_What needs to be done:_ Whenever the word "moment" turns up in a line of the data below, copy that line.

______________________________

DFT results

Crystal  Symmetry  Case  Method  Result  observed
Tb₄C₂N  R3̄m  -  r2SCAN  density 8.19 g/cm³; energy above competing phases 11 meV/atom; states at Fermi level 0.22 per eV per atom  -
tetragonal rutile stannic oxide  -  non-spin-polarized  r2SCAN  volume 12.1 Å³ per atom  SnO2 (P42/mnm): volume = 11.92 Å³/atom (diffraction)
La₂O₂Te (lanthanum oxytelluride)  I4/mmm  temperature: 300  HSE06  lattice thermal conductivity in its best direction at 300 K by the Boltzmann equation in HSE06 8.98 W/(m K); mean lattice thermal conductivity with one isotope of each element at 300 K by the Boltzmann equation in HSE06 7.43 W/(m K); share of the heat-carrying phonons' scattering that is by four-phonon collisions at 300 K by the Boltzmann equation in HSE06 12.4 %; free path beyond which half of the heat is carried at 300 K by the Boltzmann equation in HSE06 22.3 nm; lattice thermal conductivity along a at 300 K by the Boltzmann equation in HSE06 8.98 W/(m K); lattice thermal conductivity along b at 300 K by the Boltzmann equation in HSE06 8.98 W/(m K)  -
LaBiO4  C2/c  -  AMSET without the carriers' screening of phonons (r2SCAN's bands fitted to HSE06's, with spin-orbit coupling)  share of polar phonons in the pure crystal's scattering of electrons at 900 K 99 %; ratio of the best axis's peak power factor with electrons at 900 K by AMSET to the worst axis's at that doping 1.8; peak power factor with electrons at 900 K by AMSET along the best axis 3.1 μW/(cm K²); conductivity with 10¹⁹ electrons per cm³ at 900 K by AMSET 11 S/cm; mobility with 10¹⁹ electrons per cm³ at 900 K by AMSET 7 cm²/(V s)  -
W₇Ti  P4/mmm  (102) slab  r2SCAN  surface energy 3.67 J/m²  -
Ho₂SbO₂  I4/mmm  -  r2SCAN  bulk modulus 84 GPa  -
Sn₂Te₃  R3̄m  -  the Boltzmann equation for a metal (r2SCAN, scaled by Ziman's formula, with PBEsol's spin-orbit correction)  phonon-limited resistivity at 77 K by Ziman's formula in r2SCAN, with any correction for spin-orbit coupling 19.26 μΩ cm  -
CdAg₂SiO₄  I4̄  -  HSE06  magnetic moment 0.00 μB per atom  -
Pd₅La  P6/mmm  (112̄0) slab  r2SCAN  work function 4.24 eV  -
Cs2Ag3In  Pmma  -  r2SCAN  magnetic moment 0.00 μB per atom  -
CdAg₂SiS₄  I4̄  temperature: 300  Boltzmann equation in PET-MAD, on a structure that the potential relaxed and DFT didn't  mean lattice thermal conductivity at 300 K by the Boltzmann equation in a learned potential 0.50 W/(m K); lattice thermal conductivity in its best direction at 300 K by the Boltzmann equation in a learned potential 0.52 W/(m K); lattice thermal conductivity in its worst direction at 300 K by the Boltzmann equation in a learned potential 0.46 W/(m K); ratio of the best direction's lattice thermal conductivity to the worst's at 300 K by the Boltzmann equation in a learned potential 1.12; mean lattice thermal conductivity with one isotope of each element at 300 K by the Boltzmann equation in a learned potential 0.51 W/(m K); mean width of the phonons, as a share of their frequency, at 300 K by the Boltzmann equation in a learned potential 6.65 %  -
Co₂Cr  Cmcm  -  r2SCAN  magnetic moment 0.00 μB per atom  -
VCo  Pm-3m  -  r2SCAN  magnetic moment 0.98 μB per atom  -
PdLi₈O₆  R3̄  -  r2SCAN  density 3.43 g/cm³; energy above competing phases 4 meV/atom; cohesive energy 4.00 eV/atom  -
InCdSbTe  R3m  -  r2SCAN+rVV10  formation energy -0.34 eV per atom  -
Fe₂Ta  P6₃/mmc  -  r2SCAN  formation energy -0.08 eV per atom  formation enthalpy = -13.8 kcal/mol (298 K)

______________________________

_Task output:_
CdAg₂SiO₄  I4̄  -  HSE06  magnetic moment 0.00 μB per atom  -
Cs2Ag3In  Pmma  -  r2SCAN  magnetic moment 0.00 μB per atom  -
Co₂Cr  Cmcm  -  r2SCAN  magnetic moment 0.00 μB per atom  -
VCo  Pm-3m  -  r2SCAN  magnetic moment 0.98 μB per atom  -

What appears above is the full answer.